Monday, 8 January, 2018 - 13:30 to 15:00
Room: 

Towards Effective Retrieval of Spontaneous Conversational Spoken Content

Spoken content retrieval (SCR) has been the focus of various research initiatives for more then 20 years. Early research focused on retrieval of clear defined spoken documents principally from the broadcast news domain. The main focus of this work was spoken document retrieval (SDR) task at TREC 6-9. The end of this work saw SDR declared a largely solved problem. However, this was soon found to be a premature conclusion relating to controlled recordings of professional news content and overlooking many of the potential challenges of searching more complex spoken content. Subsequent research has focused on more challenging tasks such as search of interview recordings and semi-professional internet content. This talk will begin by briefly reviewing early in SDR, explaining its successes and limitations. It will then move to outline work exploring SCR for more challenging tasks, such as identifying relevant elements in long spoken recordings such as meetings and presentations, provide an analysis of the characteristics and challenges of retrieval for spoken content elements, and then introduce latest work in our research group exploring potential methods to improve retrieval effectiveness for this data.
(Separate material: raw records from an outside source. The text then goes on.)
crystal	theory	remark	result
rhombohedral RbSmSe₂(101̄1) on top of hexagonal SrIn₂P₂(0001)	ML-r2SCAN+rVV10 with HSE06 band edges	4f levels left out	valence band discontinuity ΔEv (positive if higher in RbSmSe₂) -1.5 eV
tetragonal AlGaAs₂(001) [zincblende (100)] on top of orthorhombic dysprosium chloride (010)	ML-r2SCAN+rVV10 with HSE06 band edges	4f levels left out	valence band discontinuity ΔEv (positive if higher in AlGaAs₂) 3.8 eV
P42/mnm TiO2(100) on Pnma SrZrO3(010)	ML-r2SCAN+rVV10 with HSE06 band edges	-	valence band discontinuity ΔEv (positive if higher in TiO₂) 0.4 eV
tetragonal copper(I) sulfide (100) on top of rhombohedral NaInSe₂(011̄2)	ML-r2SCAN+rVV10 with HSE06 band edges	-	valence band discontinuity ΔEv (positive if higher in Cu₂S) 1.0 eV
P-3m1 La2O2S(01-11) on Fd-3m Si(100)	ML-r2SCAN+rVV10 with HSE06 band edges	-	valence band discontinuity ΔEv (positive if higher in La₂O₂S) -2.4 eV
orthorhombic magnesium germanium nitride (010) on top of tetragonal hafnium oxide (100)	ML-r2SCAN+rVV10 with HSE06 band edges	-	valence band discontinuity ΔEv (positive if higher in MgGeN₂) 1.6 eV
cubic barium oxide (100) on top of hexagonal BaAgSb(0001)	ML-r2SCAN+rVV10 with HSE06 band edges	-	valence band discontinuity ΔEv (positive if higher in BaO) -3.0 eV
cubic sodium chloride (100) on top of monoclinic PbTi₃O₇(100)	ML-r2SCAN+rVV10 with HSE06 band edges	-	valence band discontinuity ΔEv (positive if higher in NaCl) -1.4 eV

Properties predicted by machine learning for real and hypothetical materials (not first-principles results).

ML-r²SCAN+rVV10 run on Cmcm KCuO2(010) on R-3m KTbS2(10-14) (remark: this method failed a lab check) finished: interface separation energy = 0.35 J/m²
ML-r²SCAN+rVV10 run on WC-type MoP (0001)/hexagonal ZnO (10-10) interface (remark: this method failed a lab check) finished: interface separation energy = 2.61 J/m²
ML-r²SCAN+rVV10 run on Ruddlesden-Popper Ba2ZrS4 (001)/spinel Co3O4 (100) interface (remark: this method failed a lab check) finished: interface separation energy = 1.57 J/m²
ML-r²SCAN+rVV10 run on cubic LaB6 (111)/tetragonal CuGaSe2 (101) interface (remark: this method failed a lab check) finished: interface separation energy = 0.74 J/m²
ML-r²SCAN+rVV10 run on cubic Mg2Sn (111)/α-SnWO4 (010) interface, fit 2 (remark: this method failed a lab check) finished: interface separation energy = 0.75 J/m²
ML-r²SCAN+rVV10 run on c-BN (110)/monoclinic MoO2 (010) interface (remark: this method failed a lab check) finished: interface separation energy = 1.37 J/m²
ML-r²SCAN+rVV10 run on tetragonal Sn (100)/hexagonal GaS (0001) interface (remark: this method failed a lab check) finished: interface separation energy = 0.30 J/m²
ML-r²SCAN+rVV10 run on 4H SiC (10-10)/trirutile ZnSb2O6 (100) interface (remark: this method failed a lab check) finished: interface separation energy = 3.05 J/m²
ML-r²SCAN+rVV10 run on hexagonal Na3As (0001)/monoclinic ScAl3N4 (010) [wurtzite (11-20)] interface (remark: this method failed a lab check) finished: interface separation energy = 0.76 J/m²
ML-r²SCAN+rVV10 run on I-42d CuPN2(110) on P21/c LaVO4(001) (remark: this method failed a lab check) finished: interface separation energy = 1.18 J/m²
ML-r²SCAN+rVV10 run on hexagonal MnAs (10-10)/tetragonal SrO2 (001) interface (remark: this method failed a lab check) finished: interface separation energy = 0.51 J/m²
ML-r²SCAN+rVV10 run on hexagonal V2AlC (0001)/cubic AlP (110) interface (remark: this method failed a lab check) finished: interface separation energy = 3.20 J/m²
ML-r²SCAN+rVV10 run on tetragonal Ir3Si (001)/hexagonal Ta3AlC2 (0001) interface (remark: this method failed a lab check) finished: interface separation energy = 6.55 J/m²
ML-r²SCAN+rVV10 run on tetragonal MnPd (110)/cubic Ir (100) interface (remark: this method failed a lab check) finished: interface separation energy = 4.65 J/m²
ML-r²SCAN+rVV10 run on TiSi2 (001) (Fddd)/tetragonal NbP (001) interface, fit 4 (remark: this method failed a lab check) finished: interface separation energy = 4.27 J/m²
ML-r²SCAN+rVV10 run on rhombohedral B13C2 (0001)/orthorhombic AlGaN2 (100) [wurtzite (11-20)] interface (remark: this method failed a lab check) finished: interface separation energy = 3.66 J/m²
At the ML-DFT (r2SCAN) level, the Al2ZrO5 (011) surface [Cmcm] shows an ionization potential of 6.93 eV.
According to ML-r2SCAN+U, Ca7V3Ga2Ge3O19 [Pm] has an effective mass of electrons of 0.48 m_e.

BaLa4Mg5 (P4/mmm) by ML-DFT-r2SCAN -> estimated band gap E_g 0.0 eV
Rb2CeCl6 (P-3m1), (01-11) surface, from the bulk band edges by ML-r2SCAN+rVV10 -> valence band maximum below the vacuum level 7.7 eV
amorphous Hf-B-O-N (cation ratio Hf:B = 67:33, N/(N+O) = 0.1) by ML-r2SCAN+rVV10 (remark: a learned potential made the glass) -> Young modulus 128 GPa
ZrCuMn2O6 (R3) by ML-r2SCAN+U -> estimated band gap E_g 0.3 eV
H14C11O4 (Fdd2, no. 43) by ML-r2SCAN+rVV10 -> hole effective mass 9 m₀
amorphous Si0.691B0.309:H (19 at.% H, mass density 1.639 g cm⁻³) by ML-r2SCAN+rVV10 (remark: a learned potential made the glass) -> formation energy per atom 0.3 eV atom⁻¹
SiO2(100) (P41212) contacted by cubic Ir3Ge7(110) by ML-r2SCAN+rVV10 with HSE06 band edges (remark: this method failed a lab check) -> Schottky barrier Φ_n 3.8 eV
Cu(111)/LiCl(110) (rock salt structure) by ML-r2SCAN+rVV10 (remark: this method failed a lab check) -> work of separation W_sep 0.5 J m⁻²
1L WSSe (Se side down) in contact with graphite by ML-r2SCAN+rVV10 with HSE06 band edges (remark: this method failed a lab check) -> Schottky barrier Φ_n 1.2 eV
bilayer ZnTl2Se4 by ML-r2SCAN+rVV10 (remark: this method failed a lab check) -> ideal work of separation 0.32 J m⁻²
HgS2O6F2 (P-3, no. 147) by ML-DFT-HSE06 -> high-frequency relative permittivity 2.4
KxNa1−xTaO3 (x = 0.5)/BaSnxGe1−xO3 (x = 0.5) heterostructure, coherently strained to (001)-oriented SrSn0.5Ti0.5O3 by an ML model of a dielectric-dependent hybrid + SOC (remark: this method failed a lab check) -> valence band offset (K0.5Na0.5TaO3 relative to BaSn0.5Ge0.5O3) -0.1 eV
Zr2Si/BP(001) interface by ML-r2SCAN with HSE06 band edges (remark: this method failed a lab check) -> Schottky barrier Φ_n 1.0 eV
KAsF6 (R-3m) by ML-r2SCAN+rVV10 -> bulk modulus B_0 25 GPa
Na3AsSe3 (P213, no. 198) by ML-r2SCAN+rVV10 -> G 13 GPa
amorphous Si-Al-Ti-O-N (cation ratio Si:Al:Ti = 59:38:3, N/(N+O) = 0.23) by an ML model of a learned potential -> specific mass 2.7 g/cc
amorphous Si0.69Ta0.31Ox by ML-r2SCAN+rVV10 (remark: a learned potential made the glass) -> Young modulus 68 GPa
film of hexagonal MnBi(10-10) on rhombohedral AgScO2(01-12) by ML-r2SCAN+rVV10 (remark: this method failed a lab check) -> work of separation W_sep 0.7 J m⁻²
tetragonal BaTiO3(100) deposited on α-GaF3(10-14) by ML-r2SCAN+rVV10 with HSE06 band edges -> valence band offset (BaTiO3 relative to GaF3) 4.0 eV
Na3CO3Cl (R-3c, no. 167), missing oxygen atom (v_O) by ML-DD-RSH-CAM (remark: further charges may be stable) -> (0/-) acceptor level above the valence band 8.1 eV
ordered Mg0.8Zn0.2S (010) surface (Cmc21, no. 36) by ML-DFT-r2SCAN -> valence band maximum below the vacuum level 6.7 eV
Au(111) on Y2Si2O7(111) (thortveitite structure) by ML-r2SCAN+rVV10 (remark: this method failed a lab check) -> work of separation W_sep 0.6 J m⁻²
Sn18H24MnN14O6 (R-3, no. 148) by ML-DFT-HSE06 -> estimated band gap E_g 2.1 eV
high-temperature BaSiO3(001) contacted by tetragonal MoO2(100) by ML-r2SCAN+rVV10 with HSE06 band edges (remark: this method failed a lab check) -> Schottky barrier Φ_n 3.5 eV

Predictions of a model fitted to DFT for real and hypothetical materials (not simulated directly).

With ML-r2SCAN, we obtain for Mg2MnPd4Sb in R-3m a plasma frequency of 4.80 eV.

a Mn₇P(100) slab [Im-3m] was studied in ML-r2SCAN meta-GGA, where its surface energy equals 1.43 J/m².
Within ML-r²SCAN+rVV10, NbSi₂(0001) covered by Cu(001) (remark: this method failed a lab check) is found to have a work of separation of 3.53 J/m².
Within ML-HSE06 + spin-orbit coupling, AlₓGa₁₋ₓSb (x = 0.5)/InAs₀.₁₈₇₅P₀.₆₂₅Sb₀.₁₈₇₅ grown on GaAs(001) (remark: this method failed a lab check) is found to have an electron barrier from the first layer into the second of -0.34 eV.
Within ML-HSE06, on the structure from r²SCAN+U, CrPuAsO6 [P42nm] is found to have an electronic permittivity in HSE06 of 4.92.
an O₆Se₂Sn(011) slab [P2₁/c] (from the bulk band edges) was studied in ML-r2SCAN meta-GGA, where its ionization energy equals 8.18 eV.
Strontium vacancy hopping in perovskite BiO₃Sr (ion charge: 2, path: the easiest) was studied in ML-r²SCAN on a learned potential's paths, where its migration barrier equals 2.09 eV.
Within ML-r²SCAN+rVV10, an As₂Au₂Ba(11-1) slab [P2₁/m] is found to have a surface energy of 0.72 J/m².
Within ML-r²SCAN+U, BaNi₂O₆Sr [Cmcm] (remark: without LO-TO splitting) is found to have a highest zone-center phonon of 684 cm⁻¹.
Within ML-r²SCAN+rVV10, amorphous Te₅₇S₃₃Ga₅W₅ (remark: a learned potential made the glass) is found to have a Young's modulus of 20.0 GPa.
an InPdTi₄(101) slab [P4/mmm] was studied in ML-RPBE, where its adsorption energy of H by RPBE equals -0.85 eV.
ordered Mg₀.₅Zn₀.₅S [I-42d] (temperature: 300) was studied in ML-r²SCAN+rVV10, where its mean lattice thermal conductivity with one isotope of each element at 300 K by the Boltzmann equation in r2SCAN equals 15.9 W/(m K).
Within ML-r2SCAN meta-GGA, the (10-11) surface of CaMg4O5 [P-6m2] is found to have a surface energy of 1.44 J/m².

compound & space group & method & refractive index at 589 nm \\
\hline
FrLaZnS3 & Cmcm & ML-r²SCAN+rVV10 shifted to the HSE06 gap & 2.24 \\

amorphous Si61Ta24Y15 oxide by an ML model of a learned potential => specific mass 3.88 g/cm^3
(114)-oriented ZrV7 surface (P4/mmm) by ML-DFT-r2SCAN => electron work function 4.21 eV
Ca2Co4Y3Sb (P4mm) by ML-DFT-r2SCAN => plasma frequency ωp 1.85 eV
Fr2NaGaF6 (P65), at 300 K by ML-DFT-r2SCAN => lattice thermal conductivity κl in the absence of isotopic disorder 1.06 W m⁻¹ K⁻¹
ScFeO(PO4) (P21/c) by ML-r²SCAN+U (remark: without LO-TO splitting) => highest Γ-point phonon frequency 1092 cm^-1
Ca(001) on HfGeO4(001) (scheelite structure) by ML-r²SCAN+rVV10 with HSE06 band edges => Schottky barrier to the conduction band 1.41 eV
K2Th(PO4)2 (R32), K–Th exchange defect, charge: 0 by ML-DFT-r2SCAN => ΔE for site exchange of a nearby atom pair 2.43 eV
HgTaS2 (R-3m), neutral S vacancy, S-rich by ML-r²SCAN+rVV10 => E_f 3.28 eV
yttrium carbodiimide (Y2(CN2)3) (R-3c), Zr_Y by ML-r²SCAN with HSE06 band edges (remark: further charges may be stable) => (+/0) CTL above the VBM 3.89 eV
(0001)-oriented MgTeF6 surface (R-3) by ML-DFT-r2SCAN => ionization energy 7.86 eV
CaY2AlN (P4/mmm) by ML-DFT-r2SCAN => electron-phonon resistivity at 300 K 53 μΩ-cm
boron oxyfluoride (BOF) (P21/c), (100) facet, from the bulk band edges by ML-DFT-r2SCAN => ionization energy 9.62 eV
1L-Sb2Te3 supported on ZrTe2 by ML-r²SCAN+rVV10 with HSE06 band edges (remark: this method failed a lab check) => Schottky barrier to the conduction band 0.42 eV
(11-1)-oriented Y2CuGe2 surface (C2/m) by ML-DFT-r2SCAN => electron work function 3.07 eV
amorphous Ir88Mg12 oxynitride with 50% N by ML-r²SCAN+rVV10 (remark: a learned potential made the glass) => gravimetric density 9.73 g/cm^3
Ti4As2O13 (C2) by ML-DFT-r2SCAN => shear modulus of elasticity 62 GPa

ML-DFT-HSE06 predicts that a Co atom occupying a Cd lattice site in ordered Cd0.5Zn0.5Te (P-4m2) (remark: further charges may be stable) has a trap level Et − Ev (0/1-) of 1.48 eV. ML-DFT-r2SCAN gives Ag5PZn (P4/mmm) a ΔHf of 0.06 eV atom⁻¹. ML-DFT-r2SCAN gives the (11-20) surface of V2Ta (P-3m1) a work function φ of 4.75 eV. ML-r2SCAN+rVV10 predicts that aluminum zirconium silicon oxide glass (Al0.51Zr0.4Si0.09O1.745) (remark: a learned potential made the glass) has a formation energy of -3.38 eV atom⁻¹. ML-r2SCAN+rVV10 predicts that a neutral S vacancy defect in CuKSSe2Th (P6_3) (μ_S at the S-rich limit) has a formation energy of 4.45 eV. ML-r2SCAN with HSE06 band edges predicts that a F atom occupying a S lattice site in PPrS (Pnma) (remark: further charges may be stable; 4f levels left out) has a trap level Et − Ev (1+/0) of 0.73 eV. ML-RPBE gives the (10-3) surface of Sc3CSe (P21/m) an energy of adsorption of OH (GGA-RPBE) of -2.44 eV. ML-r2SCAN+U predicts that AlF12FrKMn2 (P4/mmm) has an estimated E_gap of 1.56 eV. ML-r2SCAN, from the Fermi surface predicts that CeN8Ti7 (Fm-3m) has an average Drude plasma frequency of 5.21 eV. an ML model of a dielectric-dependent hybrid + spin-orbit coupling predicts that the interface of SrSnO3 with NaSbO3 on a (001) SrTiO3 substrate (remark: this method failed a lab check) has a valence-band edge of the first layer above that of the second layer of 0.15 eV. an ML model of a dielectric-dependent hybrid + spin-orbit coupling gives the interface of β-Al0.5In0.25Ga1.25O3 with β-AlGaO3 on a (010) β-Al0.5Ga1.5O3 substrate (remark: this method failed a lab check) a valence-band edge of the first layer above that of the second layer of 0.13 eV. ML-r2SCAN+rVV10 gives the In15P8Sb8W (010) surface (C2) a γ_surf of 0.67 J m-2. ML-DFT-r2SCAN gives AlGa3As3N (P-1) an average linear thermal expansion coefficient at 300 K of 6.0 10⁻⁶/K. ML-r2SCAN+rVV10 gives amorphous Se58Al38Ge4 oxide (remark: a learned potential made the glass) a Young modulus of 52.0 GPa. ML-r2SCAN+rVV10 with HSE06 band edges gives orthorhombic Ag2SiO3(001) grown on cubic SiC2N4(100), lattice match 2 a valence-band edge of the film above that of the substrate of 0.68 eV. ML-DFT-r2SCAN gives HfPd on a HfO2 substrate (remark: a learned potential made the glass) an unrelaxed W_sep of 3.28 J m-2. ML-DD-RSH-CAM predicts that Al on the Li site in Al3CaLiN4 (I4_1/a) (remark: further charges may be stable) has a trap level Et − Ev (0/1-) of 4.64 eV. ML-r2SCAN+rVV10 with HSE06 band edges predicts that a P atom occupying an O lattice site in O3Sb2 (Pnma) (under the most favorable growth conditions for the defect) (remark: further charges may be stable) has a defect formation energy at mid-gap of 2.87 eV. ML-r2SCAN+U+rVV10 gives Cl25Li2Mn2Mo3Rb3 (P-1) a hole mass of 6.6 m_0. ML-r2SCAN+rVV10 with HSE06 band edges gives Ag(001) on ZrO2-ended BaZrO3(001) (cubic perovskite structure) an n-type Schottky barrier of 1.64 eV. ML-DFT-r2SCAN predicts that Te-Zr-S glass (26 at.% Zr and 20 at.% S, balance Te) (remark: a learned potential made the glass) has a static dielectric constant of 23.3. ML-DFT-r2SCAN predicts that Al3Fe on a HfO2 substrate (remark: a learned potential made the glass; this method failed a lab check) has a metal gate effective work function of 3.45 eV. ML-DFT-r2SCAN gives glassy Ta-B-Al (22 at.% B and 21 at.% Al, balance Ta) (remark: a learned potential made the glass) a density (d) of 12.31 g cm⁻³. ML-r2SCAN+rVV10 gives In4S6Se2Sn (Cm) an estimated E_gap of 0.76 eV.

This is joint work with David Racca and Maria Eskevich, Dublin City University.

CV: 

Gareth J.F. Jones is a Professor in the School of Computing at Dublin City University (Ireland). He holds a Ph.D. degree from the University of Bristol (UK), and he has previously served as a postdoctoral researcher at the University of Cambridge (UK), a Toshiba Fellow at the Toshiba Research and Development Center in Kawasaki (Japan), and a Lecturer at the University of Exeter (UK). His research focuses on information retrieval and access technologies, including multilingual, multimedia and mobile applications. Professor Jones was General Co-Chair for SIGIR 2013 and CLEF 2017, he is a co-organizer of the MediaEval benchmark, and has contributed to a number of individual benchmark tasks in spoken and multimedia information retrieval.